B/c I am a fan - which is to say: a fanatic - I left a largely quixotic comment on a DMN Rangers Blog posting of an Evan Grant online chat with Michael Young, Ian Kinsler, and Marlon Byrd. Quixotic or not, at least the rant helped me vent some frustration, and so was fun in that way. If Michael Young improves his defense in 2010, I'm claiming credit for it.
Posted by gcotharn @ 6:09 PM Fri, Oct 09, 2009
"Kinsler is ... too smart not to make adjustments [to his uppercut swing]."
No, Kinsler is not "too smart", as demonstrated by his apparent blindness to the way his pop up at bats and fly ball at bats hurt the team this season. Rather, Kinsler is not wise enough, in this instance, to correct the problem.
If Kinsler's hitting ever recovers, he will attribute it to "raising my hands about 4 inches, and going to RF more". It's easy to see that is what he needs, even though I am just a stupid fan who doesn't understand the value of an ocean-full of fly ball outs from Ian Kinsler.
All three of the players do a decent job of grinding pitchers and drawing walks, yet they do not do an excellent job, and could all improve. If the team is going to the next level, they ought be leading the way in this area. The younger hitters look to them. These three guys set the tone, and they have not set a tone of excellence in this area. I am disturbed that none seem to show awareness of their lack of excellence in this area. They are good in this area, but are not excellent. For team leaders, for players whom younger players are looking to for guidance: good is not good enough. The Rangers 2009 failure was mostly about inadequate selectivity at the plate. The Rangers 2010 improvement will be mostly about improving the team's selectivity at the plate. Either these guys will set the tone, or the team will fail again. Further, playoff history is littered with free swinging offense which were shut down cold in playoff series. The Oakland A's Bash Brothers teams come to mind. They underachieved in playoff series, and lack of selectivity was the reason.
I suspect the same hardheadedness which got him to the major leagues, which is his great strength and is the source of his mental toughness, is now stifling him. He made it b/c he did it his way when all around him did not believe he could. Now, that same drive is hurting him. He is in denial about the damage his uppercut swing is doing to both his career and to the team.
Finally, if Michael Young is somehow reading this:
on defense, you are too high at the moment the batter makes contact, and it is killing your range. You ought not have to dive horizontally and then vertically car crash to the hard packed dirt. Ouch. Rather, bend your knees in the ready position, get your buttocks lower, and then dive horizontally while only inches from the ground. A defensive dive ought be smooth and comfy, yet your defensive dives are both painful and dangerous (to your ribs). Worse, your defensive dives are ineffective. They hurt the team.

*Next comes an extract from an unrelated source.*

stoichiometric and nonpolar one whose ending the learned potential PET-MAD chose. Both its sides were relaxed in r²SCAN+rVV10 before its lowest atoms were held. As it relaxed, the face rebuilt itself, so that its top octahedra share edges in pairs, and none has a terminal F. For this record DFT relaxed all but the 24 held atoms of the slab's 96 (In₂₄F₇₂), in a periodic cell of 11.46 by 11.74 Å at 61° (1.17 nm²) that is 30 Å high.", "dft": "Plane-wave PAW DFT in our DFT code, with a cutoff of 570 eV (around which the plane waves fade out), the Γ point alone, Gaussian smearing of 0.02 eV and a dipole correction. Each gas is one molecule in a box, at the same cutoff. Structures were converged on r²SCAN+rVV10's own forces, to 0.03 eV/Å unless a doubt says otherwise, by our optimiser, in which a learned potential only chooses the next point. Each energy is then a single point with a search for lower electronic states, magnetic ones included. The values in HSE06-D3(BJ), rev-vdW-DF2, RPBE and ωB97M-V are such single points on r²SCAN+rVV10's structures, and not those methods' own minima or saddles. RPBE has no dispersion term, so can put a state that dispersion binds, as it does a large adsorbed molecule, far too high.", "search": "Each changed surface was searched with the potential PET-MAD-S 1.6, learned from r²SCAN without spin, with D3(BJ) added, in 144 to 528 relaxations from random starts, short hot dynamics, ligands placed anew and hops of anions. Only forms in which every ligand is whole and bonded to the reacting atom, and no other metal atom has moved by over 1.6 Å, were counted. Those counts include a deeper search, from new starts and with more moves of anions, for the surface without its In atom and 3 F. The vacancy was also searched without the limit on moves. Molecules' shapes and spins were searched with the learned potential OrbMol-v2. DFT relaxed the lowest one or few of each, and its own lowest is given. A lower form may exist.", "crystal": "The bulk crystal is InF₃ in the space group R-3c, relaxed in r²SCAN+rVV10, with a 5×5×5 mesh of k-points."}, "known_errors": ["This sort missed our check against the temperatures at which chlorosilanes and TiCl₄ begin to etch fluoride powders, which tests only an order. Over 17 cases, the energy of an atom's whole removal from one flat face in r²SCAN+rVV10 put 28 of 38 like pairs (74%) in the measured order, where the mark was 75% and chance gives 50%. Those cases rest on seven slabs, and no other ligand or sort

One more: when you wait on throws, you are also too high. You are catching the throw and then lowering your buttocks towards the runner. Your buttocks ought already be down there. The only thing which ought be lowered towards the runner is your glove. But you lower your buttocks after the catch, which wastes time and allows some dead duck runners to become live ducks.
Mine is an arrogant comment. However, I've no other chance, ever, to get word through to Michael Young. Call me Don Quixote.